◆ **DOCUMENT EXCERPT**
Building Your Own Brand Online
Last year I resolved to become more active in online networking. While I had worked in digital media for over a decade, I had neglected to build my own brand online. Sure, I was on Facebook and also on LinkedIn, but I didn’t have a Twitter account and had rarely found time to write about the industry. I was a good marketer for my clients, but I had neglected to fully market myself.
Apparently my efforts at brand building over the past six months have been productive. Assuming that a Klout score actually matters, I now have a rating of 55. While I’m far from a top score of 100 (unattainable Justin Bieber territory), my rating does put me in the general neighborhood of such New York media and technology luminaries as Dave Morgan (56), Fred Wilson (65) and Mike Lazerow (68).
Here are the four steps I took that seem to have improved my personal brand value:
I started writing. The most important first step I took to raise my profile was to begin writing the weekly column that you’re thankfully reading. The column forced me to think seriously about the industry. What is the future of media, advertising and technology? Will media agencies still be around in 10 years? Where do the best agencies and publishers go to drink after work? Attempting to answer these serious questions has greatly expanded my knowledge of the industry.

◆ **GOAL OF THE EXERCISE**
Answer these questions about the text on online brand building above.
(a) Which two networks was the writer already on before resolving to become more active in online networking?
(b) What Klout score does the writer now have?
(c) What was the writer's most important first step toward a higher profile?

◆ **PROVIDED MATERIAL**

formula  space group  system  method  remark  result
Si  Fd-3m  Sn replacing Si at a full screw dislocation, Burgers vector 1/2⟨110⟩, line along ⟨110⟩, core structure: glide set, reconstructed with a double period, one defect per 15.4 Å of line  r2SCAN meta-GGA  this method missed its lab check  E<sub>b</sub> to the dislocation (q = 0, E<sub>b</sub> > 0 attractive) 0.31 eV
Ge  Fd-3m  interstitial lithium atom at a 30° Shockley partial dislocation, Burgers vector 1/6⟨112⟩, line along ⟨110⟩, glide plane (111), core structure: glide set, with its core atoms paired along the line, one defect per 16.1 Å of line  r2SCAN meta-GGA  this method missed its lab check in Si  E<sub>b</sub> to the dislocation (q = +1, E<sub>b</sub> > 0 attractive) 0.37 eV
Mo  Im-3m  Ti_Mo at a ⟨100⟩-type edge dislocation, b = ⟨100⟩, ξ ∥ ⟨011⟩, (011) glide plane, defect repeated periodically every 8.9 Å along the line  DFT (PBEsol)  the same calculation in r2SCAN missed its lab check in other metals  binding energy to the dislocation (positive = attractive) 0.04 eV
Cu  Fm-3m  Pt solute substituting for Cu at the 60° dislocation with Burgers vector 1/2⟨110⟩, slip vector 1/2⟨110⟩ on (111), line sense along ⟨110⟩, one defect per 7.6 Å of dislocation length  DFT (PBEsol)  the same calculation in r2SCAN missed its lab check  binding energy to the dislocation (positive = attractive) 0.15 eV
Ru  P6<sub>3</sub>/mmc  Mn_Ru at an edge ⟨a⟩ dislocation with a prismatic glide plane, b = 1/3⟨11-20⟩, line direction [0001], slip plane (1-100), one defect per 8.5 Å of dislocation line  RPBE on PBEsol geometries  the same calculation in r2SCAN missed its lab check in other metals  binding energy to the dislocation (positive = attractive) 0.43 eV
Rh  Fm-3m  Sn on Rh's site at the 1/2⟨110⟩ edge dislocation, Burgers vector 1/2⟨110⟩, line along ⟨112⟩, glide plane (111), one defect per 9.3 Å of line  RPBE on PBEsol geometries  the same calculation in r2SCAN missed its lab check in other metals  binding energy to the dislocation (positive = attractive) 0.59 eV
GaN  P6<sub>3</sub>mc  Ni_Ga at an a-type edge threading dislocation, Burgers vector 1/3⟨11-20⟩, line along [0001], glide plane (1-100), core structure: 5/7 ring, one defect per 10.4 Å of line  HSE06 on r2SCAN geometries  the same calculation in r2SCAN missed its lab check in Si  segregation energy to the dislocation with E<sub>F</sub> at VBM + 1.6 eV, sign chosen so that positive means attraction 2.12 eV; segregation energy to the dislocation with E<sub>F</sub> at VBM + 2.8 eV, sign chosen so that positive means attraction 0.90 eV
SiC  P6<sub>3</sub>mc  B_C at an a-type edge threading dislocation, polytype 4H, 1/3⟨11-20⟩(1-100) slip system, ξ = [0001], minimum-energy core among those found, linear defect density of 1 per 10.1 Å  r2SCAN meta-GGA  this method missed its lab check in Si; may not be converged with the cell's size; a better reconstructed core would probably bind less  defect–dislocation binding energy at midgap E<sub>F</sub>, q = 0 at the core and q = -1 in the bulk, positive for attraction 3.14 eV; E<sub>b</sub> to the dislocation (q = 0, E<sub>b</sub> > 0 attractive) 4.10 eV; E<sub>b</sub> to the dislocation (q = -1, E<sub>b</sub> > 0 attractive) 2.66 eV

◆ **EXERCISE OUTPUT**
(a) Facebook and LinkedIn.
(b) 55.
(c) Beginning to write a weekly column.